» Exercise set
[1] Decide whether each statement below agrees with the Caddy case study, answering yes or no and quoting the exact words that settle it.
(a) Port 8083 was set up to proxy to port 8082.
(b) The server's CPU usage was high during the slowdown.
(c) Unix sockets can be chosen when the reverse proxy backend is remote.
[2] Using the Caddy case study, answer these questions and mark your answers with the same letters.
(a) What is the number of the GitHub issue?
(b) How large was the file downloaded in the test?
(c) Which type of socket is listed as simpler with env vars for container orchestration?

From TCP Sockets to Unix Sockets: A Caddy Performance Case Study
A recent GitHub issue #6751 in the Caddy server repository revealed a counterintuitive performance bottleneck: despite maintaining low CPU usage (1-5%), a multi-layer reverse proxy setup experienced severe throughput degradation. This investigation uncovered a critical lesson—low CPU usage doesn't guarantee performance. The culprit? Network stack overhead hiding beneath the surface. Here's what was discovered and how it was resolved.
The Problem
A user reported significant performance degradation when implementing multiple layers of reverse proxies in Caddy v2.8.4. The setup consisted of a chain of reverse proxies:
- Port 8081: Serving static files
- Port 8082: Proxying to 8081
- Port 8083: Proxying to 8082
- Port 8084: Proxying to 8083
When testing with a 1000MB file download, the performance metrics showed a clear pattern of degradation:
Multi-Threading Performance Impact
- Direct file server (8081): ~300 Mbps with 5 threads
- First proxy layer (8082): ~60 Mbps with 5 threads
- Second proxy layer (8083): ~16 Mbps with 5 threads
- Third proxy layer (8084): ~16 Mbps with 5 threads
What made this particularly interesting was that the server's CPU usage remained surprisingly low (1-5%), suggesting that the bottleneck wasn't in processing power.
When to Use Unix Sockets vs TCP
Before diving into the investigation, it's worth knowing when this optimization applies:
| Criterion | Unix Sockets | TCP Sockets |
|---|---|---|
| Latency-sensitive (local services) | ✅ Use Unix sockets | ❌ Avoid |
| Same machine communication | ✅ Preferred | ⚠️ Only if required |
| Remote services | ❌ Cannot use | ✅ Required |
| Load balancing across machines | ❌ Not suitable | ✅ Required |
| Filesystem permissions needed | ✅ Leverages OS permissions | ❌ Not applicable |
| Container orchestration | ⚠️ Complex (mount volumes) | ✅ Simpler with env vars |
| Development/testing | ✅ Faster local iteration | ⚠️ Adds network latency |
| High-throughput local proxying | ✅ 80%+ overhead reduction | ❌ Network stack overhead |
Rule of thumb: If your reverse proxy backend is on the same machine, Unix sockets will give you a significant performance boost. If it's remote, TCP is your only option.

» Dataset extract

Calculated properties

Compound; Symmetry; Case; Theory; Calculated band gap [eV]; experimental value
zinc-blende BeSe; F-43m; -; DSH+SOC; 3.82; band gap 4.2 eV
C49 ZrSi2; -; -; hybrid DFT (HSE06); 0.00; band gap 0 eV (metallic, no gap)
Mg3Zn2O5; No. 139; at 3 GPa; hybrid DFT (HSE06); 4.11; -
Sc3AsS2Se4; No. 8; +1.5% uniaxial strain along [010]; DFT (LDA); 0.82; -
ScPdGa; Cmcm; -; WC; 0.00; -
ZrNiSb; No. 186; on the lattice of TiNiSb; vdW-DF3-opt2; 0.00; -
Ga7P5As2; No. 160; -; hybrid DFT (HSE06); 1.89; -
Bi2InSbSe6; No. 6; -; rVV10; 0.33; -
SnSi5As8; No. 6; -; DFT (r2SCAN); 0.00; -
MgZn2O3; I-4m2; at 2 GPa; hybrid DFT (HSE06); 3.08; MgZn2O3 (alloy, P63mc): band gap 3.99 eV (film, optical transmission)
MgBi2Te4; No. 166; +2.4% shear strain between [0001] and [1-100]; HSE06+D3(BJ); 0.91; -
MgNbVO2F8; No. 8; +1.2% uniaxial strain along [100]; DD-PBE0; 7.63; -
RuCuP; No. 216; -; MS0; 0.00; -
GeSi7; No. 8; -; M06-2X; 2.92; -
Li5CuO4; No. 12; -; HSE12s; 3.07; -
monoclinic BaCO3; -; at 12 GPa; DFT (PBEsol); 4.66; -
Ca2Fe2Ge2C; C2/m; -; HSE12s; 0.00; -
VWAgPt; No. 47; -; rev-vdW-DF2; 0.00; -
CaCdPH; No. 166; on the lattice of CaZnPH; SOGGA11; 0.48; -
AlS; No. 194; at 6 GPa; HSE06+D3; 1.86; -
NbNi4Ga; No. 12; -2% biaxial strain in the (010) plane; DFT (LDA); 0.00; -
PbCdSn2Se4; No. 10; -0.8% biaxial strain in the (001) plane; BEEF-vdW; 0.00; -
Li3Cl2At; No. 44; -; hybrid DFT (HSE06); 4.17; -
Ba2Cu2STeSe; Cm; -; M06-2X; 4.07; -
V2MoP3; No. 155; -; LAK; 0.00; -
MgSc2Pd3; No. 123; -; mBEEF; 0.00; -
Ag6AsPS8; No. 6; -2.4% uniaxial strain along [100]; DD-PBE0; 1.79; -
Y6Pt3Al2Ga; No. 5; -; optB86b-vdW; 0.00; -
orthorhombic PtSi; No. 62; +4.5% shear strain between [010] and [100]; hybrid DFT (HSE06); 0.00; unstrained PtSi (B31, Pnma): band gap 0 eV (a metal, no gap)
InGa5As6; No. 156; -; hybrid DFT (HSE06); 0.84; -
HfRu2TiO8; Cmm2; on the lattice of HfZr2TiO8; hybrid DFT (HSE06); 0.00; -
B19 VPt; No. 51; +1.6% uniaxial strain along [010], other dimensions held; hybrid DFT (HSE06); 0.00; -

Computed values

TaMoSe4 (space group Pmma)
functional: OFR2
density of states within about 0.4 eV of the Fermi level: 0.540 states/eV per atom

Mg3Cu2Zn2P4 (space group P-3m1), arsenic atom occupying a phosphorus lattice site (3-fold site), sublattice concentration 1/12
functional: r2SCAN meta-GGA
density of states within about 0.4 eV of the Fermi level: 0.050 states/eV per atom

Ni6AlTe2 (space group Cm), neutral tellurium vacancy (8-fold site), simulation box of 36 atoms
functional: DFT (PBEsol)
density of states within about 0.4 eV of the Fermi level: 0.883 states/eV per atom

W3MoGe2Si6 (space group Pm), neutral Si vacancy (next to 2 Ge, 3 Si and 5 W), 24-atom cell
functional: DFT (PBEsol)
density of states within about 0.4 eV of the Fermi level: 0.367 states/eV per atom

Crystal & Symmetry & Case & Functional & Result \\
\hline
MgFe$_{3}$C & Pm$\bar{3}$m, cubic & - & DFT (LDA) & density of states within about 0.4 eV of the Fermi level 0.919 states/eV per atom; spin polarisation near the Fermi level -51.31 %; largest spin moment on one atom 1.290 μB \\
Hf$_{2}$TaIr$_{5}$ & Pbam, orthorhombic & - & DFT-PBEsol & density of states within about 0.4 eV of the Fermi level 0.482 states/eV per atom; energy of mixing from Hf3Ir5 and Ta3Ir5 in the Pbam structure -13.51 meV/atom \\
Hf$_{2}$TiRh$_{2}$NiAl$_{3}$ & Amm2, orthorhombic & - & DFT-HSE06 & density of states within about 0.4 eV of the Fermi level 0.317 states/eV per atom \\
La$_{5}$P$_{4}$S & C2/m, monoclinic & Se incorporated on the P sublattice (site 1 of 2), substitution level 1/12 & rSCAN & density of states within about 0.4 eV of the Fermi level 0.274 states/eV per atom \\
HfNb2Si2C5 & Cm & Y substituting for Nb (site 1 of 2), 1 in 6 & optB88-vdW & density of states within about 0.4 eV of the Fermi level 0.336 states/eV per atom \\
Fe6BGe2 & P-62m & Si substituting for Ge, 1 in 6 & DFT-r2SCAN & density of states within about 0.4 eV of the Fermi level 0.441 states/eV per atom; spin polarisation near the Fermi level -61.69 %; net spin moment of the cell 40.91 μB; largest spin moment on one atom 2.540 μB \\
CaScAu$_{4}$Al$_{2}$ & R$\bar{3}$m, rhombohedral & - & SOGGA & density of states within about 0.4 eV of the Fermi level 0.403 states/eV per atom \\
CoNi5 & P2/m & - & DFT-r2SCAN & density of states within about 0.4 eV of the Fermi level 1.085 states/eV per atom; spin polarisation near the Fermi level -75.09 %; largest spin moment on one atom 1.953 μB \\
Pt8Te7Se & R3m & - & r²SCAN+D3(BJ) & density of states within about 0.4 eV of the Fermi level 0.439 states/eV per atom; energy of mixing from PtTe and PtSe in the R-3m structure 1.389 meV/atom \\
Zr6CoSi2 & P31m & neutral O interstitial, 27-atom cell & vdW-DF-cx & density of states within about 0.4 eV of the Fermi level 0.930 states/eV per atom \\
Ir$_{5}$Rh$_{3}$ & Cmmm, orthorhombic & - & rev-vdW-DF2 & density of states within about 0.4 eV of the Fermi level 1.079 states/eV per atom \\
Hf4AuC2S & P-6m2 & - & OFR2 & density of states within about 0.4 eV of the Fermi level 0.430 states/eV per atom \\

r2SCAN+D3(BJ) predicts that the (010) surface of CuGeO3 (space group P21/c) (13.5 Å film) has a γ$_{surf}$ of 1.6 J m⁻².

r2SCAN+SOC gives lithium replacing niobium in Heusler NbRu$_2$Al (x_Li = 25%) a near-Fermi-level density of states (DOS, window half-width ≈ 0.4 eV) of 0.585 states/eV per atom.

DFT-HSE06 predicts that trigonal TiNbCAs (11-20) (space group P-3m1, trigonal) (4.9-Å-thick slab) has a near-Fermi-level density of states (DOS, window half-width ≈ 0.2 eV) of 0.392 states/eV per atom.

LAK predicts that orthorhombic Mg$_2$CdY$_3$Cu$_3$ (space group Amm2, orthorhombic) (remark: doubtful: it includes the strain energy of another functional's geometry) has a ΔE$_f$ of -0.2 eV per atom.

HSE06+D3(BJ) gives BiSbP2Te6 (space group Cm) (remark: doubtful: it includes the strain energy of another functional's geometry) an enthalpy of mixing ΔH$_{mix}$ from the C2/m end members SbPTe$_3$ and BiPTe$_3$ of 0.869 meV atom⁻¹.

DFT (LDA) gives the (110) surface of K3BP2 (space group C2/c) (12.3 Å film) an E$_{vac}$ − E$_{VBM}$ of 3.0 eV.

DFT-PBEsol gives a thin (100)-oriented layer of AgCu$_4$Al$_2$ (around 8 Å in thickness, indices relative to the ordered structure's axes, outermost Ag exchanged for Ni) a work function of 4.3 eV.

DFT-HSE06 gives bismuth replacing niobium in fergusonite YNbO$_4$ (substitution level 1/4) (remark: doubtful: it includes the strain energy of another functional's geometry) a substitution energy E$_{sub}$ of 7.9 eV.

First-principles data

| Formula | Symmetry | Case | expt. | Functional | Remark | Result |
|---|---|---|---|---|---|---|
| MnTa3 | No. 65 | - | - | HSE03 | - | volume 16.3 Å³ per atom |
| CdIn4P4Se | No. 160 | - | - | GGA-PBEsol | - | bulk modulus 64 GPa |
| CGeSi2 | No. 186 | - | - | GGA-PBEsol | - | lowest optical phonon at the zone centre (negative if imaginary) 64.96 cm⁻¹ |
| InY2Zn | No. 123 | - | - | vdW-DF-cx | - | formation energy -0.47 eV per atom |
| YScIn2N4 | P4mm | -2% biaxial strain in the (001) plane | - | r²SCAN | - | volume 12.6 Å³ per atom |
| Ni2Al | Cmc21 | at 5 GPa | - | optB86b-vdW | - | volume 11.5 Å³ per atom |
| Al3GaInN5 | No. 160 | - | - | GGA-PBEsol | - | formation energy -0.91 eV per atom |
| Cd3Mg2S4Te | No. 160 | - | - | HSE | - | calculated smallest direct gap 1.276 eV; hole mass (harmonic mean over directions) 0.465 m_e |
| GeNi2Ru2Si3Sr2 | No. 5 | (001) in-plane biaxial strain of +1.5%, no out-of-plane cell relaxation | - | PET-OMat-S (machine-learned potential) | without LO-TO splitting | highest zone-center phonon frequency 397 cm⁻¹ |
| chalcopyrite AgGaTe2 | - | - | formation enthalpy -140.2 kJ/mol | PET-OMAD-S+D3(BJ) (machine-learned potential) | - | formation energy -0.12 eV per atom |
| wurtzite CdTe | P63mc | +1% uniaxial strain along [0001] | unstrained CdTe (F-43m): highest zone-centre phonon 141 cm⁻¹ (Raman scattering) | GGA-PBEsol | without LO-TO splitting | highest zone-center phonon frequency 143 cm⁻¹ |
| ZrAu | P4/nmm | - | - | HSE | doubtful: it includes the strain energy of another functional's geometry | formation energy -0.58 eV per atom |
| AgCuInSc | No. 216 | - | - | HSE | - | formation energy -0.35 eV per atom |
| LiCo2GaSe4 | I-42m | - | - | r²SCAN | without LO-TO splitting | highest zone-center phonon frequency 363 cm⁻¹ |
| Cl3H4NPb | No. 146 | +3.38% shear deformation between [1-100] and [0001] | - | GGA-PBEsol | - | energy relative to the unstrained cell 0.651 meV/atom; shear stress 0.325 GPa |
| GaAl3P2Bi2 | R3m | +0.75% biaxial strain in the (0001) plane | - | r²SCAN | - | lowest optical phonon at the zone centre (negative if imaginary) 31.67 cm⁻¹ |
| BaO3Zr | No. 140 | +1.5% shear deformation between [110] and [001] | unstrained BaO3Zr (cubic perovskite, Pm-3m): band gap 5.3 eV | HLE17 | - | calculated band gap 3.57 eV |
| F3Sb | No. 40 | under 0.5 GPa pressure | F3Sb (Ama2) at ambient pressure: optical gap 4.3 eV (UV-vis-NIR absorption edge) | evGW0@r2SCAN | - | calculated band gap 7.33 eV |
| CdHgSeTe3Zn2 | No. 8 | - | - | PET-OMAD-S (machine-learned potential) | - | volume 29.6 Å³ per atom |
| SrCd2Ag3 | P6/mmm | - | - | optB88-vdW | doubtful: it includes the strain energy of another functional's geometry | formation energy -0.23 eV per atom |
| InS2Sc2Te2 | No. 12 | - | - | HSE | doubtful: it relaxed to a cell whose proportions differ from the given one's by over 8% | calculated band gap 0.00 eV |
| Br5Cs2STa | No. 107 | - | - | r²SCAN | - | lattice constant a 7.544 Å; lattice constant c 11.14 Å; density 4.600 g/cm³; mean distance to the nearest neighbour 2.780 Å |
| Si7Sn | No. 115 | same cell size and shape as GeSi7 | - | HSE12 | - | calculated band gap 0.87 eV |
| AlNaSe2 | No. 164 | - | - | GGA-PBEsol | - | elastic Debye temperature 327.5 K |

Calculated properties

In the lab, Y2O3 (Ia-3) shows a band gap of 5.6 eV (approximate). We ran HISS on A-type yttria (P$\bar{3}$m1) and found that its calculated largest energy gap near the Fermi level is 6.549 eV and its calculated energy gap between occupied and unoccupied states is 6.549 eV.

» Task-by-task answers
[1]
(a) Yes: "Port 8083: Proxying to 8082"
(b) No: "the server's CPU usage remained surprisingly low (1-5%)"
(c) No: "If it's remote, TCP is your only option."

[2]
(a) The GitHub issue is #6751.
(b) The file was 1000MB.
(c) TCP sockets are listed as simpler with env vars.